David Cameron has insisted that the proposed rise in European Union spending is "quite wrong" as he arrived in Brussels for marathon budget negotiations.
The Prime Minister said he would be fighting "very hard" for a good deal for British taxpayers and to keep the rebate negotiated by Margaret Thatcher in the 1980s.
"These are very important negotiations. Clearly at a time when we are making difficult decisions at home over public spending it would be quite wrong - it is quite wrong - for there to be proposals for this increased extra spending in the EU," he said.

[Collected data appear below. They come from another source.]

Computed values

GGA-PBEsol predicts that Nb2Co4AlGa in P4/mmm (1 + 1 superlattice) has a formation energy per atom of -0.40 eV/atom.
GGA-PBEsol gives MgNbCo$_{2}$ in Fm$\bar{3}$m a total magnetic moment per atom of 0.25 Bohr magnetons per atom.
PET-OMAD-S (machine-learned potential) predicts that HfZrRh$_{2}$Pd$_{2}$Ag$_{2}$ in Pmmm (superlattice with 1/1 periodicity) has a B$_{0}$ of 176 GPa.
DFT-LDA predicts that V$_{6}$GaNi in Pm$\bar{3}$ (superlattice with 1/1 periodicity) has a density of states within about 0.4 eV of the Fermi energy of 1.383 states/eV per atom and a maximum site-projected spin moment of 0.000 μB.
r²SCAN predicts that Na$_{2}$ZnFeF$_{6}$ in Amm2 (superlattice with 2/2 periodicity) has a total magnetic moment per atom of 0.40 Bohr magnetons per atom.
PET-OMat-S (machine-learned potential) gives Ti$_{2}$Pt in I4/mmm a shear modulus (VRH average) of 59.73 GPa, a Young's modulus (Voigt–Reuss–Hill average) of 158.4 GPa, a c$_{11}$ of 210.5 GPa, a c$_{12}$ of 153.7 GPa, a c$_{13}$ of 110.0 GPa and a c$_{33}$ of 204.0 GPa.
GGA-PBEsol predicts that AlGaS$_{2}$Te in Pmm2 (superlattice with 2/2 periodicity) has a shear modulus (VRH average) of 20.10 GPa, a Young's modulus (Voigt–Reuss–Hill average) of 48.62 GPa, a median optical transition energy of 5.176 eV, a Poisson's ratio (Voigt–Reuss–Hill average) of 0.210, an aggregate compressional wave velocity V$_{P}$ of 3.778 km s⁻¹ and a v$_{t}$ (polycrystal) of 2.290 km s⁻¹.
r²SCAN predicts that NaTiS2 in P-3m1 has a density of states within about 0.4 eV of the Fermi energy of 0.568 states/eV per atom.
r²SCAN predicts that Pb$_{3}$S$_{2}$I$_{2}$ in C2/m has a cell volume per atom of 35.7 Å³/atom.
HSE06+D3 predicts that a sheet of NbS2H (two layers, parallel, S over H) has a conduction band minimum below the vacuum level of 4.04 eV.
MACE-MPA-0 (machine-learned potential) gives KSbSTe in P2$_{1}$/m a B$_{0}$ of 18 GPa.
GGA-PBEsol gives La$_{2}$Ir$_{3}$NiAs$_{2}$P$_{2}$ in P$\bar{4}$m2 (superlattice with 1/1 periodicity) a cell volume per atom of 17.3 Å³/atom.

Computed values

Within HSE06, intermetallic Mo4Rh [#166] is found to have a mean density of states in a window of roughly ±0.2 eV centred on E_F of 0.805 states/eV per atom.
zirconium tantalum aluminum carbide (ZrTa2AlC2) [#194] was studied in r²SCAN, where its ab-plane electron-phonon resistivity at 300 K equals 14.48 micro-ohm cm, its c-axis ρ_e-ph at 300 K equals 53.71 micro-ohm cm, its EPC constant λ equals 0.290 and its electron mean free path at 300 K equals 10.48 nm.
* CoNi3 intermetallic (space group #129): r2SCAN E_form -0.01 eV/atom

DFT results

Q: What does r2SCAN meta-GGA give for KNbO3 (space group Pm-3m) (remark: doubtful: two programs disagree under PBEsol)?
A: The 193 nm extinction coefficient is 0.272.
Simulation summary

compound  symmetry  system  expt.  theory  remark  work function [eV]
C (carbon)  R-3m  two-dimensional crystal, 1-layer-thick film  C (P63/mmc): work function = 4.8 eV (film, 7 layers, Kelvin probe force microscopy in ultra-high vacuum)  HSE06 hybrid DFT  doubtful  4.3
CIY  C2/m  two-dimensional crystal, 1-layer-thick film  -  PBE+D3(BJ)  -  4.4
elemental gallium-I(001) slab  -  11.2 Å thin film  Ga (Cmce): work function = 4.2 eV (metallic)  rSCAN  -  4.2
orthorhombic iridium monosilicide(001) slab  -  9.5 Å thin film  IrSi (Pnma): work function = 5.08 eV (photoemission in UHV)  DFT (PBE)  -  4.7
2H-tantalum(IV) sulfide  -  two-dimensional crystal, 2-layer slab  TaS2 (P63/mmc): work function = 5.6 eV  r2SCAN meta-GGA  -  6.1
L11 CuNi(11-20) slab  -  3.8 Å thin film  -  DFT (PBE)  -  4.5
CoNiSi4(11-20) slab  R-3m  3.8 Å thin film  -  rev-vdW-DF2  -  4.7
GeNi2Si(100) slab  Pmn2_1  10.2 Å thin film  -  DFT (PBE)  -  4.7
{"compound": "molybdenum disulfide", "system": "sheet, parallel-stacked bilayer with S in the hollow position", "method": "LDA", "remark": "doubtful", "electron affinity [eV]": 4.4}
{"compound": "SeTeW", "system": "sheet, parallel-stacked bilayer with Se in the hollow position", "method": "RPBE", "remark": "doubtful", "electron affinity [eV]": 3.0}
{"compound": "cadmium bromide", "system": "sheet", "method": "LDA", "electron affinity [eV]": 4.0}
{"compound": "BiSbSe3", "system": "sheet, 2L, parallel, top-layer Se over bottom-layer Sb", "method": "MS2", "remark": "doubtful", "electron affinity [eV]": 4.9}
{"compound": "SnSb2Se2Te2", "system": "sheet", "method": "LDA", "remark": "doubtful", "electron affinity [eV]": 4.9}
{"compound": "InGaSe2", "system": "sheet, two layers, turned 180°, Se over In", "method": "HSEsol", "remark": "doubtful", "electron affinity [eV]": 4.5}
{"compound": "cadmium fluoride", "system": "sheet, bilayer, 180° twist, F on top of Cd", "method": "HSEsol", "remark": "doubtful", "electron affinity [eV]": 4.9}
{"compound": "ClCrP", "system": "sheet", "method": "r²SCAN+rVV10", "remark": "doubtful", "electron affinity [eV]": 5.6}
{"compound": "zirconium disulfide", "system": "sheet, 180°-twisted bilayer, S-on-S stacking", "method": "LDA", "electron affinity [eV]": 5.7}
{"compound": "tin disulfide", "system": "sheet, 2L, parallel orientation, S eclipsing S", "method": "r²SCAN+rVV10", "electron affinity [eV]": 5.3}
{"compound": "indium monotelluride", "system": "sheet, 180°-twisted bilayer, Te-on-Te stacking", "method": "RPBE+D3(BJ)", "electron affinity [eV]": 3.8}
{"compound": "InGaSeTe", "system": "sheet, two layers, turned 180°, Se over In", "method": "r²SCAN+D3(BJ)", "remark": "doubtful", "electron affinity [eV]": 4.5}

Mr Cameron is calling for a real-terms freeze, or even a cut, in the budget for 2014-20 - the sole subject on the agenda for the summit, which is being attended by leaders from all 27 EU member states.
The British PM is the first in line this morning for a meeting with European Commission president Jose Manuel Barroso and European Council president - and summit chairman - Herman Van Rompuy.
Other EU leaders will be ushered in throughout the day to see the two presidents as part of an unusual pre-summit effort to avoid deadlock when the summit gets under way tonight over dinner.
The budget is a complex and deeply divisive process, with the UK balking at the European Commission's opening gambit - to increase the overall spending ceiling to a maximum one trillion euro.
This was flatly rejected by Britain and nearly all the net contributors to the European Union.
The European Council, which represents the interest of the member states, chimed in with its own plan, which represents a real-terms 2% cut from the spending ceiling approved for the current seven-year period.